Don’t worry, his paper will soon be routed to the memory hole along with his opinions.
I suspect Mr.Evans will soon discover a irresistible urge to spend more time with his family …
A government official who cares about the people? How did this man get his job?
The other Charles at the Fed begs to disagree:
Of course, that was back in March. He’s even wronger now.
I don’t see how the Fed playing with interest rates is going to affect aggregate demand. I can borrow a grand or 2 from my credit union for less than I could by using a credit card but who’s gonna go into debt with the jobs situation this tenuous.
Kind of looks like Randy Quaid.
until THIS changes
NOTHING WILL
http://motherjones.com/files/images/big-bank-theory-chart-large.jpg
David, thanks for reporting this. It’s the kind of news that is such a relief to hear. Anymore, the public servants who still serve the general population are few and far between. Each one we hear about does my heart good. It’s a moment of respite in an otherwise full-time despair for me. That said, I agree that TPTB will likely come down on this guy so that he won’t be making these arguments for long, at least not from his current position.

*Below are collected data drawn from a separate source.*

Simulation summary

Calculations on a neutral Pd vacancy (next to 2 Hf, 4 Pd and 6 Zn) in HfPd6Zn5 (space group Cmmm) (36-atom cell, from the pure elements) with HSE06 (remark: doubtful: it includes the strain energy of another functional's geometry) yield an energy of formation of 2.27 eV.
Calculations on a neutral Sc vacancy (V_{Sc}) (site 1 of 2) in Pd12SbSc3 (space group P4/mmm, tetragonal) (32-atom cell, from the pure elements) with GAM (remark: doubtful: it includes the strain energy of another functional's geometry) yield an energy of formation of 4.27 eV.
Calculations on a neutral H interstitial (H_{i}) in NSc2TiZn (space group P4/mmm, tetragonal) (30-atom cell, from the pure elements) with r2SCAN yield an energy of formation of -0.41 eV.
With PBEsol, we obtain for a neutral Rb vacancy (V_{Rb}) in Br6NaRb2Rh (space group P-3m1, trigonal) (30-atom cell, from the pure elements) an energy of formation of 4.14 eV.
Calculations on a neutral Ni vacancy (V_{Ni}) (site 1 of 3) in Al3CoNi3Pt (space group Pm, monoclinic) (24-atom cell, from the pure elements) with r2SCAN yield an energy of formation of 0.94 eV.
With SCAN, we obtain for a neutral N vacancy (next to 3 Hf, 1 N and 3 V) in HfNb2VN4 (space group P3m1) (32-atom cell, from the pure elements) (remark: doubtful: it includes the strain energy of another functional's geometry) an energy of formation of 2.92 eV.
With r2SCAN, we obtain for a neutral Pd vacancy (V_{Pd}) (next to 4 Ga, 2 Mg and 6 Pd) in Ga2MgPd5 (space group I4/mmm, tetragonal) (32-atom cell, from the pure elements) an energy of formation of 1.50 eV.
Calculations on a neutral Se-on-Cl antisite in a sheet of AsSeCl (36-atom cell, from the pure elements) with PBEsol yield an energy of formation of 1.24 eV.
With r2SCAN, we obtain for a neutral Cu vacancy (V_{Cu}) in BiCuGeY2 (space group P63/mmc, hexagonal) (30-atom cell, from the pure elements) an energy of formation of 0.77 eV.
With HSE06, we obtain for a neutral Nb-on-Mo antisite defect (Nb_{Mo}) in Mo2Nb2Si10Ta (space group Fmmm, orthorhombic) (45-atom cell, from the pure elements) (remark: doubtful: it includes the strain energy of another functional's geometry) an energy of formation of -0.07 eV.
With r2SCAN+D3(BJ), we obtain for a neutral Zr-on-Nb antisite defect (Zr_{Nb}) in NbTe4Zr (space group C2/m, monoclinic) (36-atom cell, from the pure elements) an energy of formation of -1.71 eV.
Calculations on a neutral Ni-on-Pd antisite defect (Ni_{Pd}) (next to 6 Ni and 6 Pd) in Ni2Pd3 (space group C2/c, monoclinic) (30-atom cell, Pd-rich) with HSE06 (remark: doubtful: it includes the strain energy of another functional's geometry) yield an energy of formation of 0.07 eV.
With r2SCAN, we obtain for a neutral Zn-on-Ga antisite in YZnGa2 (space group P4/mmm) (32-atom cell, from the pure elements) an energy of formation of 0.41 eV.
Calculations on a neutral Al vacancy (V_{Al}) in AlS3Y4 (space group Cmmm, orthorhombic) (32-atom cell, from the pure elements) with r2SCAN yield an energy of formation of 0.72 eV.
With HSE06, we obtain for a neutral Pb vacancy (site 2 of 8) in Pb8S5Se3 (space group Pmm2) (32-atom cell, from the pure elements) (remark: doubtful: it includes the strain energy of another functional's geometry) an energy of formation of 2.68 eV.
Calculations on a neutral Ga-on-Sc antisite (14-fold site) in Sc3Rh4Ga (space group R-3m) (32-atom cell, from the pure elements) with optPBE-vdW (remark: doubtful: it includes the strain energy of another functional's geometry) yield an energy of formation of 0.64 eV.
Calculations on a neutral O vacancy (V_{O}) in BiInOSc4 (space group P21/m, monoclinic) (28-atom cell, from the pure elements) with r2SCAN yield an energy of formation of 6.19 eV.
Calculations on a neutral I vacancy (V_{I}) (site 2 of 5) in Cs2Hg3I8 (space group Cm, monoclinic) (26-atom cell, from the pure elements) with LDA (remark: doubtful: it includes the strain energy of another functional's geometry) yield an energy of formation of 2.21 eV.
Calculations on a neutral O vacancy (V_{O}) (site 1 of 3) in barium bismuth oxyborate (space group P-1, triclinic) (28-atom cell, from the pure elements) with TM (remark: doubtful: it includes the strain energy of another functional's geometry) yield an energy of formation of 5.62 eV.
With r2SCAN+D3(BJ)+SOC, we obtain for a neutral Mg vacancy (V_{Mg}) in Cu2MgS4Sb (space group I-42m, tetragonal) (32-atom cell, from the pure elements) (remark: doubtful: it includes the strain energy of another functional's geometry) an energy of formation of 2.87 eV.
Calculations on a neutral H interstitial in CaRh3Ga2 (space group P6/mmm) (36-atom cell, from the pure elements) with MACE-MPA-0 (machine-learned potential) yield an energy of formation of -0.56 eV.
With MACE-MPA-0 (machine-learned potential), we obtain for a neutral As vacancy (V_{As}) (site 4 of 5) in As5ITe7 (space group P1, triclinic) (26-atom cell, from the pure elements) (remark: doubtful: it includes the strain energy of another functional's geometry) an energy of formation of 0.98 eV.
With PBEsol, we obtain for a neutral Ga vacancy (4-fold site) in Sr2MgAg4Ga3 (space group P-4m2) (30-atom cell, from the pure elements) an energy of formation of 1.47 eV.
With r2SCAN+SOC, we obtain for a neutral Li vacancy (V_{Li}) (next to 4 Li and 4 Pd) in Li2PdSb (space group F-43m, cubic) (32-atom cell, from the pure elements) an energy of formation of 1.42 eV.
Calculations on a neutral Y-on-Sc antisite (site 2 of 2) in Y2Sc4InN7 (space group C2/m) (42-atom cell, from the pure elements) with r2SCAN+rVV10 yield an energy of formation of 0.54 eV.
With PET-OMat-S (machine-learned potential), we obtain for a neutral Se vacancy (site 1 of 2) in In2Ga2S3Se3 (space group C2) (30-atom cell, from the pure elements) an energy of formation of 1.21 eV.
Calculations on a neutral Hf vacancy (Vac_{Hf}) (site 3 of 3) in Hf3N6VZr2 (space group P4mm, tetragonal) (48-atom cell, from the pure elements) with r2SCAN+rVV10 (remark: not the ground state; doubtful: it includes the strain energy of another functional's geometry) yield an energy of formation of 3.99 eV.
With PBEsol, we obtain for a neutral Nb-on-W antisite defect (Nb_{W}) in C2N3Nb4W (space group P-6m2, hexagonal) (40-atom cell, from the pure elements) an energy of formation of -1.83 eV.
With r2SCAN, we obtain for a neutral Si vacancy (site 2 of 4) in W3Ti5Si8 (space group Pmm2) (32-atom cell, from the pure elements) an energy of formation of 2.28 eV.
Calculations on a neutral B interstitial (B_{i}) in AgRuScY (space group P4mm, tetragonal) (32-atom cell, from the pure elements) with PBEsol yield an energy of formation of 0.72 eV.
With SCAN, we obtain for a neutral O interstitial in Na2PdH4 (space group I4/mmm) (28-atom cell, from the pure elements) (remark: doubtful: it includes the strain energy of another functional's geometry) an energy of formation of -2.73 eV.
Calculations on a neutral Pt vacancy in Ru3PtGa4 (space group R-3m) (32-atom cell, from the pure elements) with OFR2 (remark: doubtful: it includes the strain energy of another functional's geometry) yield an energy of formation of 2.02 eV.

Ah, David, you just undid your good work here with the Paul Ryan story. Now I’m back to fuming. Between Paul Ryan and the Political Wire story about Gov. Wanker’s efforts to deny the free ID required for voting laws, I’m just so digusted with this country I can’t even put it into words.

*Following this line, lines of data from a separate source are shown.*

Crystal  Space group  Functional  Remark  Result
Pd5Zn  Cmmm  r2SCAN  -  field gradient Vzz (Zn) 0.53 ×10²¹ V/m²; field gradient's asymmetry (Zn) 0.28; quadrupole coupling size (Zn) 1.57 MHz; highest NQR line (Zn) 0.464 MHz
Ba3 Ga3 O14 Si2 Ta1  #150  r2SCAN  -  shear modulus 49.0 GPa; Young's modulus 126 GPa; Poisson ratio 0.29; density 5.48 g/cm³; hydrostatic bulk modulus 101 GPa; universal anisotropy index 0.15
Br6 Hf1 K1 Na1  #163  r²SCAN+rVV10  -  field gradient Vzz (K) -0.017 ×10²¹ V/m²; field gradient's asymmetry (K) 0.00; quadrupole coupling size (K) 0.025 MHz; highest NQR line (K) 0.012 MHz; field gradient Vzz (Na) 0.17 ×10²¹ V/m²; field gradient's asymmetry (Na) 0.00
Cs2 F12 Na1 Sc3  #166  HSE06  -  theoretical least direct gap 8.69 eV; theoretical band gap with spin-orbit coupling 8.65 eV
Ca1 Cl6 Cs2 Cu2  #12  r²SCAN+rVV10  -  mean Bader charge (Cs) 0.88 e; mean Bader charge (Ca) 1.57 e; mean Bader charge (Cu) 0.59 e; mean Bader charge (Cl) -0.75 e
Ag2 Au1 In1 Mg2 Sc2  #115  r2SCAN  -  shear modulus 33.9 GPa; Young's modulus 89.3 GPa; Poisson ratio 0.32; density 7.12 g/cm³; hydrostatic bulk modulus 81.1 GPa; universal anisotropy index 2.0
Ca5Ga  P4/mmm  r2SCAN  metallic, and in good metals electrons carry most of the heat  electronic thermal conductivity by Wiedemann Franz at 300 K 38 W/(m K); bulk over shear modulus 1.51; longitudinal sound speed 4.49 km/s; transverse sound speed 2.67 km/s; mean sound speed 2.95 km/s; Debye temperature 265 K; minimum lattice thermal conductivity 0.50 W/(m K)
C14H15ClCuN2O7  #2  r²SCAN+rVV10  -  field gradient Vzz (Cu) 12.6 ×10²¹ V/m²; field gradient's asymmetry (Cu) 0.75; quadrupole coupling size (Cu) 67.3 MHz; highest NQR line (Cu) 36.7 MHz; field gradient Vzz (Cl) 13.1 ×10²¹ V/m²; field gradient's asymmetry (Cl) 0.18
Y2BiSb  R-3m  r²SCAN+rVV10  -  electrons per atom (filled shells, Y 4d) 1.9; electrons per atom (filled shells, Bi 6s) 1.6; band centre from the Fermi level (filled shells, Bi 6s) -10.78 eV; electrons per atom (filled shells, Bi 6p) 3.9; band centre from the Fermi level (filled shells, Bi 6p) -2.19 eV; electrons per atom (filled shells, Sb 5s) 1.5
Cu1 Fe1 Zr2  #225  r2SCAN  -  plasma frequency 4.43 eV; rms Fermi velocity 4.15 ×10⁵ m/s; resistivity times mean free path 11.3 ×10⁻¹⁶ Ω m²; spin polarisation of current 31 %
Ga5 Nb1 Rh6  #71  r2SCAN  -  reflectance (450 nm) 51 %; reflectance (550 nm) 53 %; reflectance (633 nm) 50 %; reflectance (650 nm) 50 %
Cl2 I1 Ti1  #38  r²SCAN+U+rVV10 shifted to the HSE06 gap  -  refractive index at long wavelengths 2.06; electronic permittivity 4.25; refractive index at 589 nm 2.20; birefringence at long wavelengths 0.189; birefringence at 589 nm 0.254; onset of direct absorption at 1 per μm 2.43 eV
Ag1 F12 Rh2  #2  HSE06  -  theoretical least direct gap 1.71 eV
Au2 Cu1 K1 S2  #12  r²SCAN+rVV10  -  theoretical least direct gap with spin-orbit coupling 1.55 eV
Ge5 S28 Y12  #1  r²SCAN+SOC  -  valence spin splitting 9 meV; valence spin splitting coefficient α 0.10 eV Å; conduction spin splitting 0.00 meV
Pd1 Sc1 Si2  #63  r2SCAN  -  formation energy -0.73 eV/atom
Au2 Ge2 La3  #12  r2SCAN  -  permittivity at 633 nm (ε1) 2.0; permittivity at 633 nm (ε2) 17
Al20 Er1 V2  #227  r2SCAN  -  reflectance (450 nm) 64 %; reflectance (550 nm) 66 %; reflectance (633 nm) 68 %; reflectance (650 nm) 69 %
Ca2 Pt4 Sc3  #14  r2SCAN  -  field gradient Vzz (Ca) -0.93 ×10²¹ V/m²; field gradient's asymmetry (Ca) 0.69; quadrupole coupling size (Ca) 0.918 MHz; highest NQR line (Ca) 0.187 MHz
Al3 Sb3 Ti4 Zr6  #189  r2SCAN  -  mean Bader basin volume (Zr) 18.7 Å³; mean Bader basin volume (Ti) 12.8 Å³; mean Bader basin volume (Al) 22.6 Å³; mean Bader basin volume (Sb) 28.9 Å³
Ag8 Si1  #139  r2SCAN  -  plasma frequency 6.12 eV; rms Fermi velocity 9.73 ×10⁵ m/s; resistivity times mean free path 13.4 ×10⁻¹⁶ Ω m²; lowest plasma frequency 5.93 eV; highest plasma frequency 6.48 eV; resistivity times mean free path along best axis 11.6 ×10⁻¹⁶ Ω m²
Cu3 Pt4 Si1  #139  r2SCAN  -  resistivity times mean free path along worst axis 12.6 ×10⁻¹⁶ Ω m²
Ca3 Ga2 Ir2  #57  r2SCAN  -  states at the Fermi level 0.38 per eV per atom
B1 Pd1 W1  #63  r2SCAN  -  field gradient Vzz (W) 7.26 ×10²¹ V/m²; field gradient's asymmetry (W) 0.07; field gradient Vzz (Pd) -1.86 ×10²¹ V/m²; field gradient's asymmetry (Pd) 0.80; quadrupole coupling size (Pd) 29.7 MHz; highest NQR line (Pd) 8.11 MHz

Oh please, this is more BS kabuki. Either that or he’s just covering his ass.
Where was this Fwit a year ago? 2 years ago?
When they were in full swing on the deficit kabuki?
How about during the tax cut kabuki?
And what will he do about it? … crickets …
Hey you know O can talk too. So can all the other useless people.
Talk, talk, talk, and more talk.
NEVER action. How telling.
Evans raises the age old Q of whether lip service is better than no service at all.
Besides the FRB is out of ammunition to help the economy so whatever anyone at FRB says is irrelevant.
Only massive USG spending, not on wars, will push the economy enough in the near term to (perhaps) get it on a sustainable growth path. That ain’t gonna happen.
If reducing the unemployment rate truly was a priority, they would be doing everything they could to accomplish that goal. Actions trump rhetoric every time. Their actions have been to maximize profits for banks and corporations, bail-outs, and no interest loans to them while ignoring working middle-class people. That’s where their priorities lie.
Doesn’t matter what the Fed does. Easy money antics can’t get traction because there’s no longer enough willing, credit worthy borrowers. The idiots at the Fed used up the last of the supply with Greenspan’s easy money/housing bubble nonsense after the last recession.
The Fed is not government. They are as government as Federal Express.
The private banks that make up this parasite are in campaign mode to put off people who see them for who they are.
They are stealing trillions and giving away our futures.
This is a paper dike to hold back the tide that is rising against the oligarchs.
The words of the fed thieves are worth even less than obama or perry. Their words divert us from their actions, why let them?
Agreed. At least on this site you do have people who can see through the propaganda.
Still too many choose not to. One of the favorite billionaires who mutters a few words that ring true to our ears then goes back to stealing and insider trading is the Buffett. Any of these wealth hoarders can say a few words, get instant praise, then go back to their pillaging. I get it, I think. It’s past time the words of billionaires and elites should satisfy any of us. The weird thing, they do seem to be timing their little missives. It’s probably all random, but I wouldn’t put it past most of them to coordinate to mollify the growing discontent.
Get any of these oligarchs in a room together and they are coming up with new ways to dismiss us and process us into something they can consume.